After scanning about 300 pages, gscan2pdf crashes with "too many open files" errors
Brought to you by:
ra28145
On my several Linux Mint Systems (21.1), after scanning of 250-300 pages, gscan2pdf crashes with a message saying "too many open files".
I already made sure, to have
ulimit -Sn set to 20000
ulimit -Hn set to 1048576
I have no idea what else should be configured to avoid these crashes.
I am in the process of completely rewriting how the pages are stored. This should solve this problem. However, this is not a trivial change and will take some time.
Thanks for your swift answer, however, I am in the need to scan dozens of data book for Computer History Museum/bitsavers.

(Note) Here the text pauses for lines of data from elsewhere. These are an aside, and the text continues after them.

First-principles data

[LDA] Sn4Pt (Ccce), (001) slab, 12.7 Å film: average nearest-neighbour interatomic distance = 2.679 angstrom, film thickness measured between the outermost atomic centers = 11.55 angstrom, smallest interatomic separation = 2.614 angstrom
[PBE] Zn6S5Te (P3m1): unit-cell parameter a = 3.936 angstrom, c-axis lattice parameter = 19.39 angstrom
Calculated properties

a calculation of effective masses (r²SCAN on HSE06's structure, without spin-orbit coupling) run on monoclinic ZnSiSbAs (space group Cc) finished: splitting between the spin-up and spin-down valence band maxima = 0.00 eV, average effective mass of the heavier carrier (r2SCAN) = 0.27 m_e
DFT (PBEsol) run on orthorhombic KPtSi (space group Pnma) finished: magnetic moment = 0.00 μ_B/atom
r²SCAN, for one domain at 0 K run on orthorhombic Li2CdSiO4 (space group Pmn21) finished: abs(d33) = 9.4 pC/N
r²SCAN, of the electrons alone, at long wavelengths run on monoclinic BaNbSbO6 (space group Pc) finished: index of refraction (n) = 2.106, n_max − n_min = 0.112
DFT (PBEsol) run on rhombohedral PdAgH2 (space group R-3m) finished: mean atomic volume = 9.8 Å³/atom
r2SCAN meta-GGA run on NaZn4SnAs2 (space group P-6m2) finished: crystal density = 5.40 g/cm³, E_hull (compound itself excluded from the hull) = 44 meV/atom, cohesive energy (E_coh) = 2.23 eV/atom, DOS(EF) = 0.23 per eV per atom
r2SCAN meta-GGA run on hexagonal ScRh5Ge3 (space group P63/m) finished: crystal density = 9.35 g/cm³, E_hull (compound itself excluded from the hull) = 51 meV/atom, cohesive energy (E_coh) = 5.45 eV/atom, DOS(EF) = 0.41 per eV per atom
r²SCAN+rVV10 run on orthorhombic cerium(IV) silicate (space group Cmcm) finished: crystal density = 5.15 g/cm³, E_hull (compound itself excluded from the hull) = 91 meV/atom, cohesive energy (E_coh) = 6.75 eV/atom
DFT (PBEsol) predicts that Mg₂Co₂Ge in No. 127 has a bulk modulus B_0 of 112 GPa.
SevenNet-0 (machine-learned potential) predicts that EuMgBi₂ in No. 139 has a bulk modulus B_0 of 24 GPa.
MACE-MPA-0 (machine-learned potential) gives FeGaZn in No. 47 a bulk modulus B_0 of 107 GPa.
PET-OMat-S (machine-learned potential) gives Mo₅W₄ in No. 164 a bulk modulus B_0 of 270 GPa.
r²SCAN+D3(BJ) gives C16H4F6P2O2 in P-1 a bulk modulus B_0 of 13 GPa.
PET-MAD-S 1.6 (machine-learned potential) gives BaRa2Sc3Si3H3 in R3 a bulk modulus B_0 of 38 GPa.
hybrid DFT (HSE06) predicts that HfOs₄Zn₂Ge in No. 123 has a bulk modulus B_0 of 245 GPa.
MACE-MPA-0 (machine-learned potential) predicts that Co2Pd3Ni in C2/m has a bulk modulus B_0 of 176 GPa.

Is there any quick workaround you could recommend for the time being?
Let me know, if I can help you.
PS. I do use the latest version gscan2pdf 2.13.2 on a modern Linux Mint system with 20 GB RAM.
I would scan in batches of perhaps 100 pages and use the "append to PDF" option.
Uh, I always had unfortunately overlooked these two save options! Thanks for pointing out. (I used pdftk outside gscan2pdf, but using the built-in function is much more convenient, of course.)
Good luck by refactoring the code to overcome the "too many open files" problem - I am really looking forward.
Last edit: Wikinaut 2023-01-22
Question: do you have an idea, why the(my) expressed setting of ulimit (to a value of 20000), why this did not fix the "too many open file issue"?
No clue why changing ulimit didn't work. Perhaps it isn't supported everywhere.
Further remark:
I noticed:
After having finished scanning of about 140 pages, properly saving as pdf and properly closing gscan2pdf - without crashes - I noticed in /tmp many files
"/tmp/brscan_jpeg_PAGEnn_hash"
which were apparently stemming from the scan process via SANE and the brother driver. I scanned with 600dpi/True Gray, the files are about 8-10 MB big.
I am telling you this, because perhaps gscan2pdf does not properly close/delete the the scan job/s - just as an idea what can be wrong. So in my case there are 1,4 GB of these brscan-files in /tmp for the last session of gscan2pdf (as said: without errors).
Is this a valuable information?
As you point out yourself, those files are being created by the Brother driver, not gscanp2df, and not in the temporary directory that gscan2pdf uses. So I don't know how gscan2pdf should know that they can be deleted. Perhaps it is worth filing a bug with Brother.
Last edit: Jeffrey Ratcliffe 2023-01-26
Jeffrey, sorry, I meant, that eventually gscan2pdf is not properly shutting down a scan job it started, just an idea.
It would be interesting to see whether they are left after scanimage uses the scanner. Can you try that?